Public Works Change Orders

Public Works Change Orders
By Sam K. Abdulaziz &
Kenneth S. Grossbart
Abdulaziz, Grossbart & Rudman


It is very important to not only comply with all of the terms and conditions of a contract, but also any statutory laws in place that may govern the project as well. This is particularly true on public works projects.


In the case of G. Voskanian Construction,inc. v. Alhambra Unified School District, the issue of change orders is once again at question. This particular project involved two separate contracts. The first contract was for improvements on a relocation project and the second contract was for a fire alarm contract on the same jobsite. Voskanian was the general contractor on both projects. Time was of the essence on these contracts because the District wanted the projects done before school resumed in the fall.


Both contracts indicated that modifications or changes could only be made if they were agreed to in writing between the contractor and the Assistant Superintendent or her designee. Because of the rush that the District was in to get the projects completed, the Assistant Superintended indicated that Voskanian should deal with the construction manager to finalize change orders. Rather than wait for the District to approve all of the change orders and hold up the job, the District would "bunch" the change orders together and process them at a later time.


Voskanian discovered that the plans and specifications for the relocation project contained errors which required changes as well as a second contract to cover the work for the fire alarm system. New plans were prepared for the fire alarm system portion of the project and bids were received based on the plans. Voskanian was the lowest bidder and entered into the second contract with the District.


After Voskanian was awarded the bid for the fire alarm system, he realized that the plans were incorrect. The project actually needed more alarm devices, conduit and wiring than the plans had shown. Voskanian submitted change orders for both of the contracts and proceeded to do the work based on oral assent from the construction manager.


The District refused to pay Voskanian and he then filed a claim with the District per Government Code section 910 et seq. The District rejected the claim and litigation ensued. The trial court found in favor of Voskanian. The District appealed and the Appellate Court affirmed the trial court's decision.

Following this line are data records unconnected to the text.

{"formula": "orthorhombic Cr2AgKO7", "sg": "#62", "xc": "DFT-r2SCAN", "gap slope with pressure [meV/GPa]": -61.0, "calculated gap slope with log volume [eV]": 1.73, "calculated least direct gap slope with log volume [eV]": 1.50, "hydrostatic bulk modulus [GPa]": 28.4}
{"formula": "orthorhombic AlMg14Ca", "sg": "#38", "xc": "DFT-r2SCAN", "resistivity times mean free path along worst axis [×10⁻¹⁶ Ω m²]": 18.9}
{"formula": "HfNiZnAl", "sg": "F-43m", "xc": "DFT-r2SCAN", "mean Bader basin volume (Hf) [Å³]": 13.8, "mean Bader basin volume (Ni) [Å³]": 17.9, "mean Bader basin volume (Zn) [Å³]": 16.8, "mean Bader basin volume (Al) [Å³]": 10.4}
{"formula": "tetragonal Ir2NbTiCa", "sg": "#119", "xc": "DFT-r2SCAN", "energy of formation [eV per atom]": -0.68}
{"formula": "In2MoO6", "sg": "P42/mnm", "xc": "r2SCAN shifted to the HSE06 gap", "refractive index at long wavelengths": 2.34, "electronic permittivity": 5.47, "refractive index at 589 nm": 2.48, "birefringence at long wavelengths": 0.109, "birefringence at 589 nm": 0.104, "onset of direct absorption at 1 per μm [eV]": 3.01}
{"formula": "orthorhombic MoW14Nb", "sg": "#65", "xc": "DFT-r2SCAN", "volume [Å³ per atom]": 16.0}
{"formula": "tetragonal Rh9MnW2", "sg": "#123", "xc": "DFT-r2SCAN", "site moments (Mn) [μB]": 3.92}
{"formula": "monoclinic InSb2Te", "sg": "#12", "xc": "r2SCAN+rVV10", "width of hyperbolic range [eV]": 0.00, "mean interband ε2 from 800 to 2500 nm": 46}
{"formula": "tetragonal PdNiSrAs2", "sg": "#129", "xc": "DFT-r2SCAN", "plasma frequency [eV]": 4.02, "rms Fermi velocity [×10⁵ m/s]": 4.49, "resistivity times mean free path [×10⁻¹⁶ Ω m²]": 15.9, "lowest plasma frequency [eV]": 1.51, "highest plasma frequency [eV]": 4.80, "resistivity times mean free path along best axis [×10⁻¹⁶ Ω m²]": 11.3}
{"formula": "Sr4Pd2Al3", "sg": "C2/m", "xc": "DFT-r2SCAN", "calculated band gap [eV]": 0.00}
{"formula": "orthorhombic AlTaSi", "sg": "#43", "xc": "DFT-r2SCAN", "plasma frequency [eV]": 4.41, "rms Fermi velocity [×10⁵ m/s]": 6.26, "resistivity times mean free path [×10⁻¹⁶ Ω m²]": 17.0, "lowest plasma frequency [eV]": 4.36, "highest plasma frequency [eV]": 4.50, "resistivity times mean free path along best axis [×10⁻¹⁶ Ω m²]": 16.7}
{"formula": "tetragonal InZn2Ni3", "sg": "#123", "xc": "DFT-r2SCAN", "nearest neighbours (Ni–Zn) [Å]": 2.48, "nearest neighbours (Ni–In) [Å]": 2.70}
{"formula": "orthorhombic ZnCdPbO4", "sg": "#74", "xc": "DFT-r2SCAN", "nearest neighbours (Zn–O) [Å]": 1.99, "nearest neighbours (Pb–O) [Å]": 2.14, "nearest neighbours (Cd–O) [Å]": 2.28}
{"formula": "monoclinic BiAsO3", "sg": "#11", "xc": "r2SCAN+rVV10", "hydrostatic bulk modulus [GPa]": 25.1}
{"formula": "tetragonal ZnZr4", "sg": "#87", "xc": "DFT-r2SCAN", "field gradient Vzz (Zr) [×10²¹ V/m²]": 3.01, "field gradient's asymmetry (Zr)": 0.51, "quadrupole coupling size (Zr) [MHz]": 12.8, "highest NQR line (Zr) [MHz]": 3.67, "field gradient Vzz (Zn) [×10²¹ V/m²]": 0.70, "field gradient's asymmetry (Zn)": 0.00}
{"formula": "cubic Cu2PtPd", "sg": "#225", "xc": "DFT-r2SCAN", "interband ε2 (0.5 eV)": 45, "interband ε2 (0.75 eV)": 31, "interband ε2 (1 eV)": 23, "interband ε2 (1.25 eV)": 24, "interband ε2 (1.5 eV)": 23, "interband ε2 (2 eV)": 20}
{"formula": "rhombohedral Ir3NiLa2", "sg": "#166", "xc": "DFT-r2SCAN", "states at the Fermi level [per eV per atom]": 0.57}
{"formula": "orthorhombic Ni2V2NbTa", "sg": "#38", "xc": "DFT-r2SCAN", "absorption of a small sphere in water (400 to 700 nm) [μm²/μm³]": 11, "absorption of a small sphere in water (700 to 1350 nm) [μm²/μm³]": 3.3}
{"formula": "monoclinic GaIr2Ti8", "sg": "#12", "xc": "DFT-r2SCAN", "states at Fermi level with spin-orbit coupling [per eV per atom]": 0.66}
{"formula": "tetragonal K7O2Cl3", "sg": "#139", "xc": "r2SCAN+rVV10", "electrons per atom (filled shells, K 3p)": 6.0, "band centre from the valence band top (filled shells, K 3p) [eV]": -14.12, "electrons per atom (filled shells, O 2p)": 5.4, "band centre from the valence band top (filled shells, O 2p) [eV]": -0.56, "electrons per atom (filled shells, Cl 3p)": 5.8, "band centre from the valence band top (filled shells, Cl 3p) [eV]": -4.34}
{"formula": "monoclinic Na3K2P3O10", "sg": "#15", "xc": "DFT-r2SCAN", "r2SCAN gap without the coupling [eV]": 5.23}
{"formula": "rhombohedral Ba2TiO6Te", "sg": "#146", "xc": "DFT-r2SCAN", "distance to the next valence band [eV]": 1.59}
{"formula": "monoclinic Cd2AsCl2", "sg": "#14", "xc": "r2SCAN+rVV10 shifted to the HSE06 gap", "refractive index at 589 nm (along b)": 2.43, "refractive index at 589 nm (perpendicular to the bc plane)": 2.45, "refractive index at 589 nm (along c)": 2.57}
{"formula": "Cs2Pt3S4", "sg": "Fmmm", "xc": "r2SCAN+rVV10", "mean Bader charge (Cs) [e]": 0.82, "mean Bader charge (Pt) [e]": 0.15, "mean Bader charge (S) [e]": -0.52}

The Appellate Court indicated that although it was accurate that change orders for extra work must be in writing, the District did eventually approve the change orders on the first contract long after the work was completed so that was no longer at issue. The change orders were approved and therefore the District needed to pay Voskanian for those change orders in the first contract.


As to the second contract, since Voskanian's initial bid was based on incorrect plans and specifications as supplied by the District, the Appellate Court found that Voskanian was entitled to payment for the extra work. This decision was based on many prior court decisions wherein a rule regarding public works contracts have been set. The rule is that if a public works contractor is mislead by incorrect plans and specifications that are issued by the public authority then that contractor is entitled to recover for the extra work and/or expenses because of the extra work necessary for the misrepresentation in the plans and specifications.

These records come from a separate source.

DFT results

We ran r²SCAN with HSE06's shift on a-Ge32Sb15Te25Se28 (remark: a learned potential made the glass; this method failed a lab check: Tauc gap, between like materials) and found that its calculated Tauc gap is 0.622 eV.
We ran r²SCAN with HSE06's shift on amorphous Hf36Si26Nb23Y15 oxide (remark: a learned potential made the glass) and found that its calculated Tauc gap is 4.69 eV and its refractive index at 633 nm is 1.960.
When amorphous Ge15Se77Te8 is calculated with r²SCAN with HSE06's shift (remark: a learned potential made the glass; this method failed a lab check: Tauc gap, between like materials), the calculated Tauc gap is 1.42 eV.
When amorphous Pb10Te90 oxide is calculated with r²SCAN with HSE06's shift (remark: a learned potential made the glass), the calculated Tauc gap is 3.56 eV and the refractive index at 633 nm is 2.217.
We ran r²SCAN with HSE06's shift on a-Ge29As8Se28S35 (remark: a learned potential made the glass; this method failed a lab check: Tauc gap, between like materials) and found that its calculated Tauc gap is 1.93 eV.
We ran r²SCAN with HSE06's shift on a-Ge32Se32S36 (remark: a learned potential made the glass; this method failed a lab check: Tauc gap, between like materials) and found that its calculated Tauc gap is 1.88 eV.
When amorphous 75.3SiO2·13.5Na2O·4.1P2O5·7.1BaO is calculated with r²SCAN with HSE06's shift (remark: a learned potential made the glass), the calculated Tauc gap is 6.50 eV and the refractive index at 633 nm is 1.502.
When amorphous 70.4Al2O3·14.8La2O3·14.8TiO2 is calculated with r²SCAN with HSE06's shift (remark: a learned potential made the glass), the calculated Tauc gap is 4.51 eV and the refractive index at 633 nm is 1.811.
When amorphous 80.2HfO2·12.6Al2O3·7.2Ta2O5 is calculated with r²SCAN with HSE06's shift (remark: a learned potential made the glass), the calculated Tauc gap is 5.10 eV and the refractive index at 633 nm is 2.046.
When a-Si0.79B0.21O1.09N0.537 is calculated with r²SCAN with HSE06's shift (remark: a learned potential made the glass), the calculated Tauc gap is 5.32 eV and the refractive index at 633 nm is 1.640.
When amorphous Si57Ca17B14Mg12 oxide is calculated with r²SCAN with HSE06's shift (remark: a learned potential made the glass), the calculated Tauc gap is 6.79 eV and the refractive index at 633 nm is 1.554.
When amorphous Ta59Lu22Si19 oxide is calculated with r²SCAN with HSE06's shift (remark: a learned potential made the glass), the calculated Tauc gap is 4.85 eV and the refractive index at 633 nm is 1.937.
We ran r²SCAN with HSE06's shift on amorphous 47La2O3·28.8HfO2·19.7MgO·4.5Al2O3 (remark: a learned potential made the glass) and found that its calculated Tauc gap is 5.24 eV and its refractive index at 633 nm is 2.023.
We ran r²SCAN with HSE06's shift on a-HfO2 (remark: a learned potential made the glass) and found that its calculated Tauc gap is 5.35 eV and its refractive index at 633 nm is 2.107.
When a-Ge43As20Te19Se18 is calculated with r²SCAN with HSE06's shift (remark: a learned potential made the glass; this method failed a lab check: Tauc gap, between like materials), the calculated Tauc gap is 0.563 eV.
We ran r²SCAN with HSE06's shift on a-In19As27Se54 (remark: a learned potential made the glass; this method failed a lab check: Tauc gap, between like materials) and found that its calculated Tauc gap is 1.41 eV.
When amorphous Ge21As9Se61Te9 is calculated with r²SCAN with HSE06's shift (remark: a learned potential made the glass; this method failed a lab check: Tauc gap, between like materials), the calculated Tauc gap is 1.52 eV.
When amorphous 70.6HfO2·17.6La2O3·11.8SiO2 is calculated with r²SCAN with HSE06's shift (remark: a learned potential made the glass), the calculated Tauc gap is 5.66 eV and the refractive index at 633 nm is 2.013.
When a-Si0.64Mg0.27Ca0.09O1.133N0.338 is calculated with r²SCAN with HSE06's shift (remark: a learned potential made the glass), the calculated Tauc gap is 5.68 eV and the refractive index at 633 nm is 1.680.
We ran r²SCAN with HSE06's shift on amorphous 62.6Ta2O5·37.4HfO2 (remark: a learned potential made the glass) and found that its calculated Tauc gap is 4.80 eV and its refractive index at 633 nm is 2.097.
When amorphous 71.1SiO2·12.7Na2O·7.8P2O5·8.4GeO2 is calculated with r²SCAN with HSE06's shift (remark: a learned potential made the glass), the calculated Tauc gap is 6.05 eV and the refractive index at 633 nm is 1.481.
When amorphous Ge49Sb18Se33 is calculated with r²SCAN with HSE06's shift (remark: a learned potential made the glass; this method failed a lab check: Tauc gap, between like materials), the calculated Tauc gap is 0.354 eV.
We ran r²SCAN with HSE06's shift on amorphous 33.3Ta2O5·44ZrO2·22.7HfO2 (remark: a learned potential made the glass) and found that its calculated Tauc gap is 4.78 eV and its refractive index at 633 nm is 2.141.
When a-Si0.52Ca0.48O0.874N0.431 is calculated with r²SCAN with HSE06's shift (remark: a learned potential made the glass), the calculated Tauc gap is 5.00 eV and the refractive index at 633 nm is 1.782.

We had previously written about another case, Greg Opinski Construction, Inc. v. City of Oakdale, wherein Opinski did not follow the contract with respect to change order procedures. Opinski ended up owing $65,000 in liquidated damages because of delays even though he did the work on the change orders (which were not accepted). Voskanian was lucky that the District eventually accepted the change orders on the first contract and had incorrect plans on the second contract or Voskanian could have been in the same boat as Opinski.


We cannot reiterate enough how very important it is for all contractors to completely understand what the contract says, to know the statutory laws that affect projects, and to make sure that all change orders are in writing. In the same situation, you may not be as lucky as Voskanian!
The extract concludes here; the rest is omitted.